> **Text section**
From   "Jann Ben" <ben.jann@soz.gess.ethz.ch>
To   <statalist@hsphsun2.harvard.edu>
Subject   RE: st: [Mata] passing a function to mata (new question)
Date   Fri, 26 Aug 2005 23:22:48 +0200

Many thanks for the clarifications, Bill. Using pointers is exactly what
I did in my program. I will be looking forward to the revised
findexternal() function. 

I will shut up now and stop asking complicated Mata questions. Why is it
that I always stumble over the 0.01% of problems.

ben


> -----Original Message-----
> From: owner-statalist@hsphsun2.harvard.edu 
> [mailto:owner-statalist@hsphsun2.harvard.edu] On Behalf Of 
> William Gould, Stata
> Sent: Friday, August 26, 2005 3:48 PM
> To: statalist@hsphsun2.harvard.edu
> Subject: Re: st: [Mata] passing a function to mata (new question)
> 
> 
> Do you want to read this?
> -------------------------
> 
> Mata is new and many of you have not tried it yet.  
> 
> I fear that if you read this question and answer, you will 
> never use Mata.
> You will come to the conclusion that Mata is suitable only 
> for advanced 
> programming problems and that using Mata requires knowledge 
> that you do 
> not have, nor much care to gain.
> 
> That would be unfortunate, because Mata really is easy to use 
> and is worth
> learning.  99.99% of all problems that will ever be 
> approached using Mata will
> not involve the topics discussed below.  Do not hold it 
> against Mata that it
> can deal with the 0.01% of problems, too.
> 
> All that said, what follows really is not difficult, it is 
> merely unlikely 
> that the majority of Statalisters would ever face the problem.
> 
> 
> Question and response
> ---------------------
> 
> The subject is passing funtions to functions in Mata, and Ben Jann
> <ben.jann@soz.gess.ethz.ch> imagines a situation where the 
> function he wants
> to pass is given by a string variable:
> 
>         function me1(string scalar he)
>         {
>                       ...

> **Exercise prompt**
According to the email exchange about passing a function to Mata, what percentage of all problems that will ever be approached using Mata will not involve the topics discussed?

> **Supplied information**
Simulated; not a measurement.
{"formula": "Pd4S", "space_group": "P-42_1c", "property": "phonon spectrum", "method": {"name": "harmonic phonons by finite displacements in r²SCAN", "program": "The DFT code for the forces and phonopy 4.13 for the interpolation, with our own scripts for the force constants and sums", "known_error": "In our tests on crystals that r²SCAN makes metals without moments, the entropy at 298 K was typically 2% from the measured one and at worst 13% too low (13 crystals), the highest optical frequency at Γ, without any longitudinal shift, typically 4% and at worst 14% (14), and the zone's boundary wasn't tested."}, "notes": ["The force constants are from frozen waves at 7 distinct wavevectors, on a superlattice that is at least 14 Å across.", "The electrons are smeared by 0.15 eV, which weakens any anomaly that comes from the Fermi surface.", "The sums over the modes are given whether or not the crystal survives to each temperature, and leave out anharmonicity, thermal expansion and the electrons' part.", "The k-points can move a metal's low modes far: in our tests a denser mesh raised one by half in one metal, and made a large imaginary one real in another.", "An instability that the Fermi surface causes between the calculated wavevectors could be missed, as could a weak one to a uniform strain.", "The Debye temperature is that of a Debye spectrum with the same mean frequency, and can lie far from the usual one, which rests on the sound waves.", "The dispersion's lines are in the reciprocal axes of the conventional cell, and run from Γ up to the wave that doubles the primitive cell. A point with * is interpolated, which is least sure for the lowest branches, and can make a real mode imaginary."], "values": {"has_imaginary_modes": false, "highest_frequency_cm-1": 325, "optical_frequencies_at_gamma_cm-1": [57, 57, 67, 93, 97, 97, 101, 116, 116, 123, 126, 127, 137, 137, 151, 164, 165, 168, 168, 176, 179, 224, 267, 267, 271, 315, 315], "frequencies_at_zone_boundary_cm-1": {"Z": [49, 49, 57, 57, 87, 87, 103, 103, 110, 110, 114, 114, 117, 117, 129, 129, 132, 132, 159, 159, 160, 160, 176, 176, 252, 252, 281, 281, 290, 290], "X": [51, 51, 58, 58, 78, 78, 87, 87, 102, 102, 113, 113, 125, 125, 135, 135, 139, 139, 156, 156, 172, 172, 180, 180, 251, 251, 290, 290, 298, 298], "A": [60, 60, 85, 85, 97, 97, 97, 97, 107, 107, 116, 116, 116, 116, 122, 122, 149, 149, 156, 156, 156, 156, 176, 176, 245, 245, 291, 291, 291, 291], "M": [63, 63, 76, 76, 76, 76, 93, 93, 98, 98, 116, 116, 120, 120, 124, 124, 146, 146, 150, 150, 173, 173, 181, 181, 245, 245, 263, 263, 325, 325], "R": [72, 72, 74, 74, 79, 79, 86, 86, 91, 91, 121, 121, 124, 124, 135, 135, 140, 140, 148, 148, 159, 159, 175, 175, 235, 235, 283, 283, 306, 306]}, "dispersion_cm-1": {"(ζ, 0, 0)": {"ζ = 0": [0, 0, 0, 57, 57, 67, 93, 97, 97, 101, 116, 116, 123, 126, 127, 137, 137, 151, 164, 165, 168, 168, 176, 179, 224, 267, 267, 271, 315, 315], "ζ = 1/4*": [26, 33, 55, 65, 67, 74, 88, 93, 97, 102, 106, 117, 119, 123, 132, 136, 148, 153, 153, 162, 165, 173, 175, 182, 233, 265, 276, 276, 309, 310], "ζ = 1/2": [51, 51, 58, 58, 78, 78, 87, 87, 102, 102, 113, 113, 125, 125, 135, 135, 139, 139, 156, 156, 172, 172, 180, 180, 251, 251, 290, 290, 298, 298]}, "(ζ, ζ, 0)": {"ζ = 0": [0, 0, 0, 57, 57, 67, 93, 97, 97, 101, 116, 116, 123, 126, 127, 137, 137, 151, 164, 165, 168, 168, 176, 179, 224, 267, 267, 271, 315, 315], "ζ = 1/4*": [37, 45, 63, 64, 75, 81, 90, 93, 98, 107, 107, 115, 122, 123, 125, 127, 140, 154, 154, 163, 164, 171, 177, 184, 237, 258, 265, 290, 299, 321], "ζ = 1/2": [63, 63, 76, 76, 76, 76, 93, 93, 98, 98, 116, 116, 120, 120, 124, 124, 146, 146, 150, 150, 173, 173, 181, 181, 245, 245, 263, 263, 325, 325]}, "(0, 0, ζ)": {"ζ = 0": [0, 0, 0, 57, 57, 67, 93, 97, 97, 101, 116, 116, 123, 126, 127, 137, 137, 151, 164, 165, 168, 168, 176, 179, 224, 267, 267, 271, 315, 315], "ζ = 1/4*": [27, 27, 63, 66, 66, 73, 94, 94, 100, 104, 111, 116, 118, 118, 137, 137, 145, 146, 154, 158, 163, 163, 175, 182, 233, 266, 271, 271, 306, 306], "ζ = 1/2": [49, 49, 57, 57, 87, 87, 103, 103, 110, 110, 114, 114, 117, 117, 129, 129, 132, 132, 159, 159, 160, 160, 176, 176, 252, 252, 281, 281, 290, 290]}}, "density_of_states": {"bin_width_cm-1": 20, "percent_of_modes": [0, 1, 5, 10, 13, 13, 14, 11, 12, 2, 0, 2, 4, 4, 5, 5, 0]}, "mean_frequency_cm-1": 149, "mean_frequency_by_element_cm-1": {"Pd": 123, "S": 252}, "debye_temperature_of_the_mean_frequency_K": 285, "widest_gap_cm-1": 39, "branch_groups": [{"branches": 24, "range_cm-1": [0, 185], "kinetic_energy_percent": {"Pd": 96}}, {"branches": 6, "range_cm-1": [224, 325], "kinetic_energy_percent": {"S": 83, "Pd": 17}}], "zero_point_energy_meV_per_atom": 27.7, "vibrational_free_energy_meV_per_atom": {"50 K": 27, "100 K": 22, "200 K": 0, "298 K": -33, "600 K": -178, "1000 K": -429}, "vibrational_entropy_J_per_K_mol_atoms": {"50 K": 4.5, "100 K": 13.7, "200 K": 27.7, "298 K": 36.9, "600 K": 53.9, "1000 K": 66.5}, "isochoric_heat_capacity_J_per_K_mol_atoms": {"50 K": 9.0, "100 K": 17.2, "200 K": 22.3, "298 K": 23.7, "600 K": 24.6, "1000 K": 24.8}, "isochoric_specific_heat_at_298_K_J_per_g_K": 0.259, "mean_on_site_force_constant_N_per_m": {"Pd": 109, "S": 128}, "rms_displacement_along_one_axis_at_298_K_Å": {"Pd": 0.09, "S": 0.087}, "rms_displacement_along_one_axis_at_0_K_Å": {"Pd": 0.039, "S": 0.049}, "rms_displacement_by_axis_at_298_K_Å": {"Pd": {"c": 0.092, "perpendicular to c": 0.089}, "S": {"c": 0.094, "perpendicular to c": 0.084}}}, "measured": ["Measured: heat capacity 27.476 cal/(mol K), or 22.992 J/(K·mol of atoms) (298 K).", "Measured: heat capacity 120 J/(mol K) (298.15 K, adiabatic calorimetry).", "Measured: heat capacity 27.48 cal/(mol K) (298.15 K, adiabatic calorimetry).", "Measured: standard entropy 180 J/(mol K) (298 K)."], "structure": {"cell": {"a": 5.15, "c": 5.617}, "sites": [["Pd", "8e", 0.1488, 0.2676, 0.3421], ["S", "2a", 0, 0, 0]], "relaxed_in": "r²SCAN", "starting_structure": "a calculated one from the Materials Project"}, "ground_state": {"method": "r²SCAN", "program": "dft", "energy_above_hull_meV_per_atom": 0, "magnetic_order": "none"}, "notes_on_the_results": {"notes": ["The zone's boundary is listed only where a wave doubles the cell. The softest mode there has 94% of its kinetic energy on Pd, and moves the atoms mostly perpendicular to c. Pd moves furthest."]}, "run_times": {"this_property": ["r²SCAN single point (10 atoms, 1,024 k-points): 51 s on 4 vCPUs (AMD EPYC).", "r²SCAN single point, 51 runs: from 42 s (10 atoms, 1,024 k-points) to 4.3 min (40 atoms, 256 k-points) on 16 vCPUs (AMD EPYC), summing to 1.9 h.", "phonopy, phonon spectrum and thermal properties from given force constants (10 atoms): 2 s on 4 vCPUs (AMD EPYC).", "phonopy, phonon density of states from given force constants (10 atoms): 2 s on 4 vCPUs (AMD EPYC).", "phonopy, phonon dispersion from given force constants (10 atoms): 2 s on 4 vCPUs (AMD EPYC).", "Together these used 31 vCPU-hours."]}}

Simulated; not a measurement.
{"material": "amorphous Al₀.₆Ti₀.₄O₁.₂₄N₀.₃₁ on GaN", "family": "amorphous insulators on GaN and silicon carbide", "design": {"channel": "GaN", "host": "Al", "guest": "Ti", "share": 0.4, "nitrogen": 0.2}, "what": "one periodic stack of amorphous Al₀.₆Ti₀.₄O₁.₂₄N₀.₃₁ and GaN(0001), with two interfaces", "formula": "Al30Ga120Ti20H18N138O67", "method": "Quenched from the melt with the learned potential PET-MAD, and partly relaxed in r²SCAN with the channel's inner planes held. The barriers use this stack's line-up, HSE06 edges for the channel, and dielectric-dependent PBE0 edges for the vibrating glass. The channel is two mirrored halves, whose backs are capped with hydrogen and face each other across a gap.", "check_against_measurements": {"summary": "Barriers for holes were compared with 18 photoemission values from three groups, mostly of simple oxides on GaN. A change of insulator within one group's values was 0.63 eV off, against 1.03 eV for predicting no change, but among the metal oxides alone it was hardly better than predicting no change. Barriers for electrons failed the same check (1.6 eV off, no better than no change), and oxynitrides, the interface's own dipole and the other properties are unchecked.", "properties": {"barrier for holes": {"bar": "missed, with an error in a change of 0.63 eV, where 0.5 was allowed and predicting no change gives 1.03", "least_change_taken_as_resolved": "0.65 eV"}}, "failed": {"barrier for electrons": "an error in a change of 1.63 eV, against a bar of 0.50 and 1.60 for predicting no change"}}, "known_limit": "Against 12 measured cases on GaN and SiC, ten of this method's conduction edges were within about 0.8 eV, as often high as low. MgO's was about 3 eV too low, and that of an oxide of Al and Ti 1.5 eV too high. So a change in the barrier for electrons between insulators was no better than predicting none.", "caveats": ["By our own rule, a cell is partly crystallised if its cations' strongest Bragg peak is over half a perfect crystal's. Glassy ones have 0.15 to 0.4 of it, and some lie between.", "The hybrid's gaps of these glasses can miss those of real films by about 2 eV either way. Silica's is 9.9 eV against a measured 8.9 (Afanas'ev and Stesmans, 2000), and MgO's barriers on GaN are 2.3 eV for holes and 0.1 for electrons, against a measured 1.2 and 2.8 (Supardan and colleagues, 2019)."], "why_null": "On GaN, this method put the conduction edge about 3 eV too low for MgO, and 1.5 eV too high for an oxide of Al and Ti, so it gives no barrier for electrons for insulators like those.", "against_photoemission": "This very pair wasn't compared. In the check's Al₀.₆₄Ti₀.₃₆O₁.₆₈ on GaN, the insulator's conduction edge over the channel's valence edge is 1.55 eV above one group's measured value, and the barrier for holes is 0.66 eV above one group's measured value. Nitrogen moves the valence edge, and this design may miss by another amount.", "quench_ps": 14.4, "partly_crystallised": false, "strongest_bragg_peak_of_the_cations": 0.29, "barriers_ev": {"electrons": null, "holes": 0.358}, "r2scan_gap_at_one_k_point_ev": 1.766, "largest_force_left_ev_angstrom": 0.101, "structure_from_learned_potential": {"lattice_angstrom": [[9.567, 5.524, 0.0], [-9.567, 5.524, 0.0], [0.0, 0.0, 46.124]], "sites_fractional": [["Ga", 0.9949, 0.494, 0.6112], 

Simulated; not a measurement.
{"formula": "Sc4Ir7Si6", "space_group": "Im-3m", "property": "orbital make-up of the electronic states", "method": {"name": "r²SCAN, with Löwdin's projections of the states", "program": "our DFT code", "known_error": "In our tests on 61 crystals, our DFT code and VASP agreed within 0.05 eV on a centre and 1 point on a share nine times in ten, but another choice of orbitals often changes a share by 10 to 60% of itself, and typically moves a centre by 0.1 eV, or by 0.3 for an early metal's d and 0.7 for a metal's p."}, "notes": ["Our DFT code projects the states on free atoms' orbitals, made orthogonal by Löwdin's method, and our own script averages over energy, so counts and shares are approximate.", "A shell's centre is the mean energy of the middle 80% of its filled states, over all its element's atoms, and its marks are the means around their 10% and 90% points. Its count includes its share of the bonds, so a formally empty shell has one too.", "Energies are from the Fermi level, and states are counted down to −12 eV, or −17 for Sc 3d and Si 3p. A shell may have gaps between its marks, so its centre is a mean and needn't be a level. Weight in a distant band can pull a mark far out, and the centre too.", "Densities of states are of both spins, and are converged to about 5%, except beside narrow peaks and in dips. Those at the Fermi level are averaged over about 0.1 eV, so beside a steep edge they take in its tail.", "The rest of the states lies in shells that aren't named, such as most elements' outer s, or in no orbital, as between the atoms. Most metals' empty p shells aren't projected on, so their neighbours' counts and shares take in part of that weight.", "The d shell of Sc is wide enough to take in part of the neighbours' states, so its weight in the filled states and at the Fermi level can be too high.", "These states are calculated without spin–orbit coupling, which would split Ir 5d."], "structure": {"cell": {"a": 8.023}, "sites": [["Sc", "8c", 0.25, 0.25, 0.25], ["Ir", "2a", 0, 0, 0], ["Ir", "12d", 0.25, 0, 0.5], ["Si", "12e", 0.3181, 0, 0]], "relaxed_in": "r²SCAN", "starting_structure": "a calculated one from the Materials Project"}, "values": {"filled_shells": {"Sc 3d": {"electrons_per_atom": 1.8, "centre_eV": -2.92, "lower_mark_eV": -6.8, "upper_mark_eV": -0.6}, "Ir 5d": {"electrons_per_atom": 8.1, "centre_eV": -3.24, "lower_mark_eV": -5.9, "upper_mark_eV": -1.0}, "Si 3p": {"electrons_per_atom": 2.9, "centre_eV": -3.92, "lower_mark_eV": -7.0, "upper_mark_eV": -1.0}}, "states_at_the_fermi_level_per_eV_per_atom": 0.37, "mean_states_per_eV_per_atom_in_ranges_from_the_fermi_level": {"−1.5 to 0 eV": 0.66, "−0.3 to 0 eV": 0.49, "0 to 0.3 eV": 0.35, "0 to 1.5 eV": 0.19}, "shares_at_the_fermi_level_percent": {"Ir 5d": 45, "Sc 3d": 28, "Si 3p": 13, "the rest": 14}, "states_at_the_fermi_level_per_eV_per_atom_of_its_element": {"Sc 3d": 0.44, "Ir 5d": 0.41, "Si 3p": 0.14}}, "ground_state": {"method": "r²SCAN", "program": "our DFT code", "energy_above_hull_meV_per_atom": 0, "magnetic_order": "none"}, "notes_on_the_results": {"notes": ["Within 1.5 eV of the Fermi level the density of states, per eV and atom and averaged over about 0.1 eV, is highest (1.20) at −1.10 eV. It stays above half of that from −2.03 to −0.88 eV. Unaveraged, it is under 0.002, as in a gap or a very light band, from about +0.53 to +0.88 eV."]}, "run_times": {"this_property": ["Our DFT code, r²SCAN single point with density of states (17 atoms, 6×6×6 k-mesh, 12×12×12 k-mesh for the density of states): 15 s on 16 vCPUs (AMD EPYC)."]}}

> **Response**
99.99%